Here's an investment strategy to consider: Invest in companies with the highest percentage of female board directors.
Research in the U.S. and Europe suggests that companies with female directors have better valuations than companies with no female directors.
The research might be one reason more investment managers such as BlackRock, the world's largest money manager, are starting to exercise their proxy voting rights to push for more women on corporate boards. Evidence shows it improves corporate performance.
For example, a 2012 Credit Suisse AG report found that companies with female directors outperformed those with no female directors in return-on- equity and price-to-book-value multiples. Studies by Catalyst and McKinsey & Co. confirmed the outperformance of companies with women on the board relative to companies with none.

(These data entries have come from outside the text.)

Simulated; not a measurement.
{"formula": "PtSi3As2", "space_group": "P1", "property": "self-trapping of a carrier as a small polaron", "of": {"carrier": "electron"}, "method": {"name": "r²SCAN supercell at one k-point, searched from several distortions in PBEsol, with the carrier's self-interaction avoided by taking its energy from an orbital of the distorted, neutral cell and its forces from a run with a twentieth of it", "program": "VASP 6.6.1, with our DFT code for the permittivities", "known_error": "In 34 cases in oxides and halides, of which only three were free holes, it agreed with measurement on whether a carrier traps itself."}, "notes": ["A starting distortion around a single atom was calculated for Pt, and for no other element.", "Only a few of the crystal's bonds and sites were distorted, so a trap elsewhere isn't ruled out.", "The values leave out spin–orbit coupling."], "structure": {"cell": {"a": 4.981, "b": 5.672, "c": 8.334, "alpha": 91.86, "beta": 93.25, "gamma": 108.06}, "sites": [["Pt", "1a", 0, 0, 0], ["Pt", "1a", 0.1417, 0.277, 0.428], ["Si", "1a", 0.1945, 0.7468, 0.8361], ["Si", "1a", 0.3239, 0.0518, 0.2341], ["Si", "1a", 0.4845, 0.312, 0.6563], ["Si", "1a", 0.7251, 0.6182, 0.102], ["Si", "1a", 0.8125, 0.2491, 0.1872], ["Si", "1a", 0.8188, 0.9044, 0.5021], ["As", "1a", 0.3373, 0.4081, 0.9124], ["As", "1a", 0.4394, 0.6853, 0.3144], ["As", "1a", 0.6402, 0.9866, 0.7515], ["As", "1a", 0.9402, 0.5613, 0.5942]], "relaxed_in": "r²SCAN", "starting_structure": "a calculated one from the Alexandria database"}, "values": {"trapping_energy_eV": 0.0}, "ground_state": {"method": "r²SCAN", "program": "our DFT code", "energy_above_hull_meV_per_atom": 0, "magnetic_order": "none"}, "notes_on_the_results": {"notes": ["The supercell has 48 atoms, and its images lie 10.0 Å apart. In that cell, at one mean-value k-point, away from Γ, VASP relaxed three starting distortions with PBEsol, in which none bound the electron, and then the likeliest of them with r²SCAN. In r²SCAN, at that k-point, the undistorted cell's lowest empty orbital is 49% on Pt, 33% on Si and 17% on As, counting only what lies within spheres about the atoms, which would miss much of it if it is s-like.", "No self-trapped electron was found. From the likeliest starting structure it spread too far to count as localised in both functionals, even when the forces that it exerts on the atoms were artificially increased. So the trapping energy is given as 0. A large polaron, wider than the cell, isn't ruled out.", "The remaining notes are on the crystal's structure and ground state.", "At its size, the gap in r²SCAN is typically 20 to 40% too narrow, by our tests, and can be under half the real one."]}, "run_times": {"this_property": ["Our DFT code, r²SCAN single point (12 atoms, 48 k-points): 9 s on 4 vCPUs (AMD EPYC).", "Our DFT code, r²SCAN DFPT Γ-point phonons, permittivity and Born charges with their ground state (12 atoms, 120 k-points, further k-points of its own for the field's response): 4.0 min on 16 vCPUs (AMD EPYC)."]}}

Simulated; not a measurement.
{"formula": "Sn2GeS4", "space_group": "Cm", "property": "lattice thermal conductivity", "of": {"temperature_K": 300}, "method": {"name": "harmonic phonons by finite displacements in r²SCAN+rVV10", "program": "Our DFT code for the forces and phonopy 4.13 for the interpolation, with our own scripts for the force constants and sums", "known_error": "In our tests of r²SCAN, 11 of 136 crystals with a measured structure had an imaginary mode, and in 7 crystals whose lowest mode was at 20i to 73i cm⁻¹, VASP's lay within 9 cm⁻¹ of it."}, "notes": ["Wavevectors q are in the reciprocal axes of the conventional cell.", "The values leave out spin–orbit coupling."], "caution": "Some of these results are doubtful; see the notes after them.", "structure": {"cell": {"a": 9.268, "b": 7.533, "c": 6.166, "beta": 119.34}, "sites": [["Sn", "4b", 0, 0.2298, 0], ["Ge", "2a", 0.3647, 0, 0.4625], ["S", "2a", 0.3454, 0, 0.083], ["S", "2a", 0.6079, 0, 0.8245], ["S", "4b", 0.2518, 0.2545, 0.4674]], "relaxed_in": "r²SCAN+rVV10", "starting_structure": "a calculated one from the Alexandria database"}, "values": {"conductivity_W_per_m_K": null}, "ground_state": {"method": "r²SCAN+rVV10", "program": "our DFT code", "energy_above_hull_meV_per_atom": 85, "magnetic_order": "none"}, "notes_on_the_results": {"notes": ["No conductivity was calculated, since the Boltzmann equation needs every phonon to be real.", "There are imaginary modes at 4 of the 6 wavevectors that were calculated. The lowest calculated mode is 53i cm⁻¹ at the zone-boundary point q = (1, 0, 0). It has 75% of its kinetic energy on S and 21% on Sn. S moves furthest. So the crystal would distort at 0 K, unless zero-point motion prevents it. Heat can make such a structure stable, which harmonic phonons can't show.", "The remaining notes are on the crystal's structure and ground state.", "Another structure of this formula, one built by analogy with a form of Sn₂SiS₄, in space group P2_1/c, lies 63 meV per atom below the crystal.", "At its size, the gap in r²SCAN+rVV10 is typically 20 to 40% too narrow, by our tests, and can be under half the real one."]}, "run_times": {"this_property": ["Our DFT code, r²SCAN+rVV10 single point (7 atoms, 288 k-points): 43 s on 4 vCPUs (Intel Xeon).", "Our DFT code, r²SCAN+rVV10 single point, 102 runs: from 7 s (7 atoms, 288 k-points) to 54 s (14 atoms, 144 k-points) on 16 vCPUs, summing to 30 min.", "Our DFT code, r²SCAN DFPT permittivity and Born charges with their ground state (7 atoms, 120 k-points, 392-point k-mesh for the density and further k-points of its own for the field's response): 3.1 min on 16 vCPUs (Intel Xeon).", "phonopy, phonon spectrum and thermal properties from given force constants (7 atoms): 2 s on 4 vCPUs (AMD EPYC).", "phonopy, phonon density of states from given force constants (7 atoms): 2 s on 4 vCPUs (AMD EPYC).", "Together these used 8.9 vCPU-hours."]}}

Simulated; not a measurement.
{"formula": "Na4SrSb2", "space_group": "R-3m", "property": "electric field gradients and quadrupole couplings", "method": {"name": "r²SCAN+rVV10", "program": "dft", "known_error": "In our tests on 74 crystals, 83 quadrupole couplings of various elements lay typically 10% from the measured ones, and within 25% four times in five, though small ones can be far off."}, "notes": ["The gradients are for atoms at rest. Vzz is the tensor's principal value of largest size. A coupling is the size of eQVzz/h, for the isotope's tabulated quadrupole moment Q (Stone, IAEA, INDC(NDS)-0833, 2021). A site's number counts its element's sites in the structure's order.", "Spin–orbit coupling is left out, which can move the gradients at and beside Sb. In our tests it moved some heavy elements' by next to nothing, and Bi's in Bi₂Se₃ by over half.", "The remaining notes are on the crystal's structure and ground state.", "The gap in r²SCAN+rVV10 is typically 20 to 30% too narrow, by our tests.", "With spin–orbit coupling a gap in r²SCAN+rVV10 is usually too narrow, so it needn't be nearer the real one than the gap without."], "values": {"sites": {"Na1": {"Vzz_1e21_V_per_m2": -0.68, "asymmetry": 0.0, "isotope": "23Na", "quadrupole_coupling_size_MHz": 1.72, "highest_NQR_line_MHz": 0.861}, "Na2": {"Vzz_1e21_V_per_m2": 1.69, "asymmetry": 0.0, "isotope": "23Na", "quadrupole_coupling_size_MHz": 4.25, "highest_NQR_line_MHz": 2.12}, "Sr": {"Vzz_1e21_V_per_m2": 0.97, "asymmetry": 0.0, "isotope": "87Sr", "quadrupole_coupling_size_MHz": 7.16, "highest_NQR_line_MHz": 1.19}, "Sb": {"Vzz_1e21_V_per_m2": 2.05, "asymmetry": 0.0, "Vzz_axis": "along c (towards a neighbouring Na)", "isotope": "121Sb", "quadrupole_coupling_size_MHz": 27.0, "highest_NQR_line_MHz": 8.09}}}, "structure": {"cell": {"a": 5.233, "c": 26.063}, "sites": [["Na", "6c", 0, 0, 0.1372], ["Na", "6c", 0, 0, 0.4066], ["Sr", "3a", 0, 0, 0], ["Sb", "6c", 0, 0, 0.2587]], "relaxed_in": "r²SCAN+rVV10", "starting_structure": "a calculated one from the Alexandria database"}, "ground_state": {"method": "r²SCAN+rVV10", "program": "dft", "energy_above_hull_meV_per_atom": 29, "magnetic_order": "none"}, "notes_on_the_results": {"notes": ["By Löwdin's projections, Sb's p orbital along the axis of Vzz holds 1.52 electrons, and the two across it 1.51 each on average. These counts move charge from anions to cations, so they compare only between sites with like neighbours, and to about 0.03 electron. In our tests an imbalance of under 0.2 electron followed the gradient poorly."]}, "run_times": {"this_property": ["r²SCAN+rVV10 single point with electric field gradients (7 atoms, 196 k-points): 18 s on 4 vCPUs (Intel Xeon).", "r²SCAN+rVV10 single point (7 atoms, 196 k-points): 17 s on 4 vCPUs (Intel Xeon).", "Together these used 2.3 vCPU-minutes."]}}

Obviously, the performance will equal out when most companies have female directors on their boards, but that is a long way off, given that women hold only 17% of the Fortune 500 board seats.
The outperformance might also disappear if the government were to mandate that a certain percentage of directors have to be women. That is what happened when the Norwegian government mandated that 40% of board seats be held by women.
One study found that the higher valuation of companies with female directors before the Norwegian mandate turned negative after the government mandate. In addition, many Norwegian public companies went private after the mandate.
The message is that investors should take advantage of the apparent outperformance of stocks with women on the board of directors, and their advisers in their push to get more companies to appoint women to their boards. Judging by the evidence, adding women to all boards would improve U.S. corporate performance overall. And we don't need or want the government setting mandates.